By Margaret Chrystall


IF you look down all the time and suddenly spot unusual shoes, chances are you will look up to see who is wearing them.

That was the starting point for Curious Shoes, a show that has already awakened the interest of those living with dementia, their relatives and carers across the country.

Magdalena Shamberger came up with the play having worked through drama with older people with dementia for 18 years and noticing that the ‘here and now’ sparks their interest.

“When I first went into a home in the Borders, I felt it was so wonderful to sit down with the people there and create some light, life and bring some positive energy from a situation you feel might be boring and unstimulating.
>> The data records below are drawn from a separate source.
Relaxed structures: In2AlP2Sb

In In2AlP2Sb, every P atom was replaced by N or As. Each began in the structure of In2AlP2Sb, and the atoms and the lattice relaxed within its symmetry.

In2AlP2Sb (P3m1), relaxed in r2SCAN+SOC (our DFT code):
{"group": "P3m1", "cell": {"a": 4.21, "c": 10.47}, "sites": [["Al", "1a", 0, 0, 0.0191], ["In", "1b", "1/3", "2/3", 0.3272], ["In", "1c", "2/3", "1/3", 0.6497], ["P", "1b", "1/3", "2/3", 0.0808], ["P", "1c", "2/3", "1/3", 0.4074], ["Sb", "1a", 0, 0, 0.7659]]}

In2AlP2Sb (P3m1), relaxed in SCAN+rVV10 (VASP):
{"group": "P3m1", "cell": {"a": 4.188, "c": 10.415}, "sites": [["Al", "1a", 0, 0, 0.0193], ["In", "1b", "1/3", "2/3", 0.3272], ["In", "1c", "2/3", "1/3", 0.6501], ["P", "1b", "1/3", "2/3", 0.0803], ["P", "1c", "2/3", "1/3", 0.4078], ["Sb", "1a", 0, 0, 0.7653]]}

In2AlP2Sb (P3m1), relaxed in LDA (CP2K):
{"group": "P3m1", "cell": {"a": 4.166, "c": 10.345}, "sites": [["Al", "1a", 0, 0, 0.0199], ["In", "1b", "1/3", "2/3", 0.3271], ["In", "1c", "2/3", "1/3", 0.6496], ["P", "1b", "1/3", "2/3", 0.0802], ["P", "1c", "2/3", "1/3", 0.4071], ["Sb", "1a", 0, 0, 0.766]]}

In2AlN2Sb (P3m1), unstable to distortion according to a learned potential, relaxed in r2SCAN (our DFT code):
{"group": "P3m1", "cell": {"a": 3.276, "c": 12.131}, "sites": [["Al", "1a", 0, 0, 0.0714], ["In", "1b", "1/3", "2/3", 0.2984], ["In", "1c", "2/3", "1/3", 0.5513], ["N", "1b", "1/3", "2/3", 0.1149], ["N", "1c", "2/3", "1/3", 0.3698], ["Sb", "1a", 0, 0, 0.8443]]}

In2AlN2Sb (P3m1), unstable to distortion according to a learned potential, relaxed in r2SCAN+SOC (our DFT code):
{"group": "P3m1", "cell": {"a": 3.276, "c": 12.163}, "sites": [["Al", "1a", 0, 0, 0.0718], ["In", "1b", "1/3", "2/3", 0.2982], ["In", "1c", "2/3", "1/3", 0.5503], ["N", "1b", "1/3", "2/3", 0.1151], ["N", "1c", "2/3", "1/3", 0.3693], ["Sb", "1a", 0, 0, 0.8454]]}

In2AlN2Sb (P3m1), unstable to distortion according to a learned potential, relaxed in SCAN+rVV10 (VASP):
{"group": "P3m1", "cell": {"a": 3.262, "c": 11.942}, "sites": [["Al", "1a", 0, 0, 0.0695], ["In", "1b", "1/3", "2/3", 0.2997], ["In", "1c", "2/3", "1/3", 0.5567], ["N", "1b", "1/3", "2/3", 0.1131], ["N", "1c", "2/3", "1/3", 0.3725], ["Sb", "1a", 0, 0, 0.8384]]}

In2AlN2Sb (P3m1), unstable to distortion according to a learned potential, relaxed in HSE06 (our DFT code):
{"group": "P3m1", "cell": {"a": 3.265, "c": 12.008}, "sites": [["Al", "1a", 0, 0, 0.0703], ["In", "1b", "1/3", "2/3", 0.2993], ["In", "1c", "2/3", "1/3", 0.5537], ["N", "1b", "1/3", "2/3", 0.1148], ["N", "1c", "2/3", "1/3", 0.3708], ["Sb", "1a", 0, 0, 0.8411]]}

In2AlN2Sb (P3m1), unstable to distortion according to a learned potential, relaxed in LDA (CP2K):
{"group": "P3m1", "cell": {"a": 3.251, "c": 11.744}, "sites": [["Al", "1a", 0, 0, 0.0681], ["In", "1b", "1/3", "2/3", 0.3], ["In", "1c", "2/3", "1/3", 0.5609], ["N", "1b", "1/3", "2/3", 0.1117], ["N", "1c", "2/3", "1/3", 0.374], ["Sb", "1a", 0, 0, 0.8353]]}

In2AlAs2Sb (P3m1), relaxed in r2SCAN+SOC (our DFT code):
{"group": "P3m1", "cell": {"a": 4.317, "c": 10.666}, "sites": [["Al", "1a", 0, 0, 0.0132], ["As", "1b", "1/3", "2/3", 0.0778], ["As", "1c", "2/3", "1/3", 0.4106], ["In", "1b", "1/3", "2/3", 0.3275], ["In", "1c", "2/3", "1/3", 0.6568], ["Sb", "1a", 0, 0, 0.764]]}

In2AlAs2Sb (P3m1), relaxed in SCAN+rVV10 (VASP):
{"group": "P3m1", "cell": {"a": 4.287, "c": 10.618}, "sites": [["Al", "1a", 0, 0, 0.0137], ["As", "1b", "1/3", "2/3", 0.0776], ["As", "1c", "2/3", "1/3", 0.411], ["In", "1b", "1/3", "2/3", 0.3266], ["In", "1c", "2/3", "1/3", 0.6571], ["Sb", "1a", 0, 0, 0.764]]}

In2AlAs2Sb (P3m1), relaxed in HSE06 (our DFT code):
{"group": "P3m1", "cell": {"a": 4.317, "c": 10.657}, "sites": [["Al", "1a", 0, 0, 0.0128], ["As", "1b", "1/3", "2/3", 0.0779], ["As", "1c", "2/3", "1/3", 0.4107], ["In", "1b", "1/3", "2/3", 0.3275], ["In", "1c", "2/3", "1/3", 0.6573], ["Sb", "1a", 0, 0, 0.7637]]}

In2AlAs2Sb (P3m1), held on the lattice of In2AlP2Sb, relaxed in r2SCAN (our DFT code):
{"group": "P3m1", "cell": {"a": 4.211, "c": 10.47}, "sites": [["Al", "1a", 0, 0, 0.0145], ["As", "1b", "1/3", "2/3", 0.077], ["As", "1c", "2/3", "1/3", 0.4103], ["In", "1b", "1/3", "2/3", 0.3262], ["In", "1c", "2/3", "1/3", 0.6558], ["Sb", "1a", 0, 0, 0.7662]]}

In2AlAs2Sb (P3m1), held on the lattice of In2AlP2Sb, relaxed in PBEsol (our DFT code):
{"group": "P3m1", "cell": {"a": 4.193, "c": 10.425}, "sites": [["Al", "1a", 0, 0, 0.0153], ["As", "1b", "1/3", "2/3", 0.0767], ["As", "1c", "2/3", "1/3", 0.4101], ["In", "1b", "1/3", "2/3", 0.3259], ["In", "1c", "2/3", "1/3", 0.6555], ["Sb", "1a", 0, 0, 0.7665]]}

In2AlAs2Sb (P3m1), held on the lattice of In2AlP2Sb, relaxed in r2SCAN+SOC (our DFT code):
{"group": "P3m1", "cell": {"a": 4.21, "c": 10.47}, "sites": [["Al", "1a", 0, 0, 0.0146], ["As", "1b", "1/3", "2/3", 0.077], ["As", "1c", "2/3", "1/3", 0.4103], ["In", "1b", "1/3", "2/3", 0.3262], ["In", "1c", "2/3", "1/3", 0.6557], ["Sb", "1a", 0, 0, 0.7662]]}

In2AlAs2Sb (P3m1), held on the lattice of In2AlP2Sb, relaxed in SCAN+rVV10 (VASP):
{"group": "P3m1", "cell": {"a": 4.188, "c": 10.415}, "sites": [["Al", "1a", 0, 0, 0.0147], ["As", "1b", "1/3", "2/3", 0.0768], ["As", "1c", "2/3", "1/3", 0.4106], ["In", "1b", "1/3", "2/3", 0.3263], ["In", "1c", "2/3", "1/3", 0.6561], ["Sb", "1a", 0, 0, 0.7655]]}

In2AlAs2Sb (P3m1), held on the lattice of In2AlP2Sb, relaxed in HSE06 (our DFT code):
{"group": "P3m1", "cell": {"a": 4.207, "c": 10.454}, "sites": [["Al", "1a", 0, 0, 0.0142], ["As", "1b", "1/3", "2/3", 0.077], ["As", "1c", "2/3", "1/3", 0.4104], ["In", "1b", "1/3", "2/3", 0.3263], ["In", "1c", "2/3", "1/3", 0.6561], ["Sb", "1a", 0, 0, 0.766]]}

In2AlAs2Sb (P3m1), held on the lattice of In2AlP2Sb, relaxed in LDA (CP2K):
{"group": "P3m1", "cell": {"a": 4.166, "c": 10.345}, "sites": [["Al", "1a", 0, 0, 0.015], ["As", "1b", "1/3", "2/3", 0.0762], ["As", "1c", "2/3", "1/3", 0.4103], ["In", "1b", "1/3", "2/3", 0.3259], ["In", "1c", "2/3", "1/3", 0.6562], ["Sb", "1a", 0, 0, 0.7665]]}

Relaxed structures from a DFT study of the aqueous equilibrium [Fe(H2O)6]³⁺ + C2H2O2S²⁻ ⇌ [Fe(C2H2O2S)(H2O)4]⁺ + 2 H2O; ligand, in any protonation state: thioglycolate

They can include metastable forms and fragments. Learned potentials proposed many of the starting structures.

A dissolved species (2 C, 1 Fe, 10 H, 6 O and 1 S atoms, charge +1, sextet), relaxed in B3LYP-D4 in a continuum of water:
20
pbc="F F F"
Fe 0.119 -0.149 0.355
S -0.515 -1.785 -1.126
C -0.77 -0.708 -2.569
C -0.405 0.76 -2.349
O -0.029 1.115 -1.163
O -0.488 1.546 -3.297
H -0.186 -1.095 -3.418
H -1.831 -0.757 -2.866
O 0.273 -1.47 2.008
O 2.234 -0.374 0.158
O -1.824 0.289 1.149
O 0.756 1.506 1.622
H -0.378 -1.366 2.722
H 1.142 -1.548 2.437
H 2.596 -1.247 -0.064
H 2.765 -0.042 0.901
H -2.593 0.018 0.62
H -1.977 1.221 1.381
H 0.947 2.331 1.147
H 0.165 1.755 2.352

A dissolved species (2 C, 1 Fe, 10 H, 6 O and 1 S atoms, charge +1, sextet), relaxed in B3LYP-D4 in a continuum of water:
20
pbc="F F F"
Fe -0.114 0.17 0.246
S -0.761 0.902 -1.832
C 0.309 -0.195 -2.812
C 1.202 -1.126 -1.991
O 1.111 -1.065 -0.702
O 1.967 -1.893 -2.582
H -0.32 -0.811 -3.474
H 0.95 0.418 -3.465
O 1.392 1.641 0.613
O -1.642 -1.304 0.516
O -1.393 1.46 1.339
O 0.697 -0.68 2.085
H 1.695 1.711 1.534
H 1.243 2.55 0.306
H -1.785 -1.605 1.429
H -2.526 -1.139 0.147
H -0.984 2.137 1.904
H -2.116 1.065 1.854
H 0.118 -0.623 2.863
H 0.956 -1.614 2.02

A dissolved species (2 C, 1 Fe, 10 H, 6 O and 1 S atoms, charge +1, sextet), relaxed in B3LYP-D4 in a continuum of water:
20
pbc="F F F"
Fe 0.11 -0.112 0.281
S 1.718 0.768 -1.1
C 0.598 1.446 -2.363
C -0.89 1.247 -2.078
O -1.216 0.602 -1.005
O -1.717 1.701 -2.874
H 0.793 2.524 -2.475
H 0.83 0.98 -3.334
O -0.06 1.542 1.62
O 1.463 -0.907 1.704
O -1.606 -0.814 1.433
O 0.077 -2.086 -0.544
H -0.538 1.356 2.446
H 0.739 2.032 1.874
H 1.539 -1.873 1.778
H 1.436 -0.559 2.611
H -1.461 -1.596 1.991
H -2.396 -1.013 0.904
H 0.905 -2.465 -0.883
H -0.323 -2.774 0.015

A dissolved species (2 C, 1 Fe, 10 H, 6 O and 1 S atoms, charge +1, sextet), relaxed in B3LYP-D4 in a continuum of water:
20
pbc="F F F"
Fe 0.152 0.167 -0.224
S 1.448 -1.33 0.937
C 0.108 -2.114 1.885
C -1.287 -1.548 1.621
O -1.393 -0.589 0.759
O -2.249 -2.02 2.232
H 0.326 -2.019 2.961
H 0.094 -3.193 1.66
O -1.296 1.454 -1.229
O 0.378 1.83 1.098
O 1.755 1.023 -1.317
O -0.169 -1.03 -1.964
H 0.143 2.699 0.731
H -0.526 -0.556 -2.734
H 2.001 1.944 -1.129
H -0.949 2.296 -1.567
H -2.075 1.688 -0.696
H 0.558 -1.581 -2.298
H 1.758 0.924 -2.284
H 1.225 1.952 1.557

A dissolved species (2 C, 1 Fe, 12 H, 7 O and 1 S atoms, charge +1, sextet), relaxed in B3LYP-D4 in a continuum of water:
23
pbc="F F F"
Fe 0.623 0.36 0.224
S 0.62 -0.419 -1.951
C -0.612 -1.756 -2.107
C -2.053 -1.233 -1.92
O -2.388 -0.881 -0.736
O -2.794 -1.178 -2.916
H -0.401 -2.523 -1.349
H -0.498 -2.187 -3.108
O 2.461 -0.491 0.846
O -0.507 -1.202 0.975
O -1.172 1.511 -0.01
O 0.681 1.166 2.268
O 1.737 2.058 -0.318
H 2.726 -1.363 0.51
H 2.584 -0.521 1.81
H -1.355 -1.2 0.407
H -0.774 -1.145 1.907
H -1.491 1.903 0.82
H -1.88 0.893 -0.306
H 0.754 2.134 2.311
H -0.076 0.939 2.833
H 2.554 2.231 0.179
H 1.26 2.905 -0.368

A dissolved species (2 C, 1 Fe, 10 H, 6 O and 1 S atoms, charge +1, sextet), relaxed in B3LYP-D4 in a continuum of water:
20
pbc="F F F"
Fe -0.095 0.047 -0.299
S 1.156 -1.843 0.071
C 1.614 -1.487 1.795
C 1.059 -0.177 2.352
O 0.333 0.551 1.567
O 1.322 0.136 3.517
H 2.712 -1.463 1.876
H 1.268 -2.313 2.437
O 1.445 1.259 -1.148
O -2.002 -0.786 0.202
O -1.198 1.923 -0.415
O -0.591 -0.435 -2.304
H 2.09 0.85 -1.747
H 1.138 2.067 -1.592
H -2.777 -0.294 -0.117
H -2.171 -1.719 -0.007
H -1.611 2.212 0.416
H -1.901 1.964 -1.084
H -1.518 -0.644 -2.51
H -0.273 0.152 -3.01

A dissolved species (2 C, 1 Fe, 12 H, 7 O and 1 S atoms, charge +1, sextet), relaxed in B3LYP-D4 in a continuum of water:
23
pbc="F F F"
Fe 0.561 0.223 -0.389
S -1.438 -0.14 -1.486
C -2.439 -1.331 -0.532
C -2.881 -0.753 0.83
O -4.077 -0.453 0.983
O -1.97 -0.614 1.717
H -1.843 -2.24 -0.367
H -3.319 -1.574 -1.14
O 2.49 0.621 0.591
O 0.341 -1.378 0.904
O 0.963 1.922 -1.563
O 1.812 -0.881 -1.686
O -0.282 1.515 1.099
H 2.586 0.294 1.501
H 2.728 1.562 0.63
H 1.013 -1.484 1.596
H -0.555 -1.214 1.364
H 0.75 2.789 -1.176
H 1.852 2.002 -1.948
H 1.591 -0.99 -2.625
H 2.758 -0.658 -1.65
H -0.993 1.013 1.559
H 0.353 1.771 1.789

A dissolved species with 12 outer waters (2 C, 1 Fe, 34 H, 18 O and 1 S atoms, charge +1, sextet), relaxed in B3LYP-D4 in a continuum of water:
56
pbc="F F F"
Fe -0.003 -0.201 -0.743
S -0.426 -2.2 -1.93
C -0.128 -1.569 -3.614
C 0.26 -0.095 -3.66
O 0.474 0.513 -2.549
O 0.365 0.468 -4.764
H 0.684 -2.144 -4.087
H -1.027 -1.71 -4.231
O -0.474 -1.022 1.051
O 2.026 -0.62 -0.3
O -1.925 0.582 -0.894
O 0.546 1.7 0.031
H -1.26 -0.758 1.602
H 0.109 -1.657 1.543
H 2.245 -1.58 -0.348
H 2.258 -0.349 0.63
H -2.714 0.086 -0.555
H -2.066 1.541 -0.654
H 0.432 2.44 -0.619
H -0.037 1.924 0.807
O -2.629 -0.134 2.316
H -3.293 -0.375 1.627
H -2.934 -0.53 3.147
O 0.049 3.741 -1.704
H 0.139 3.546 -2.674
H 0.52 4.575 -1.556
O 0.253 3.204 -4.37
H 0.354 2.233 -4.533
H 1.043 3.608 -4.762
O 2.227 -3.362 -0.315
H 2.971 -3.909 -0.611
H 1.521 -3.485 -0.978
O 1.285 -2.684 2.199
H 1.659 -3.112 1.395
H 1.011 -3.4 2.792
O -4.063 -0.751 0.094
H -4.93 -0.393 -0.152
H -3.98 -1.628 -0.364
O -3.574 -3.012 -1.301
H -2.648 -2.83 -1.568
H -3.527 -3.837 -0.792
O 5.16 -0.036 2.993
H 5.332 -0.191 3.935
H 5.714 -0.688 2.535
O -1.038 2.21 2.17
H -1.64 1.44 2.261
H -0.32 2.057 2.834
O 2.5 -0.177 2.323
H 3.454 -0.173 2.576
H 2.17 -1.081 2.514
O -2.28 3.18 -0.274
H -1.532 3.522 -0.813
H -1.927 3.143 0.634
O 1.103 1.692 3.781
H 1.607 0.999 3.285
H 0.901 1.291 4.64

Care staff have all the caring duties, but on that visit, I was able to give those in the home undivided attention and it just opened them up.”

After growing up in Austria, studying acting in Paris then coming to Scotland to work, Magdalena co-founded but has now stepped back from a charity organisation called Hearts and Minds, created in 1997.

It runs the Clown Doctors for sick children and the Elderflowers programme for elderly people with dementia.

But Magdalena moved on from Hearts and Minds in 2014 when she was awarded the Paul Hamlyn Breakthrough Grant and decided to use the money to research and develop Curious Shoes and her training, Artful Minds, for artists to engage with people with dementia.

“They are my two babies!” Magdalena laughed.

She wants to challenge assumptions and change ideas about the creative potential of people living with dementia.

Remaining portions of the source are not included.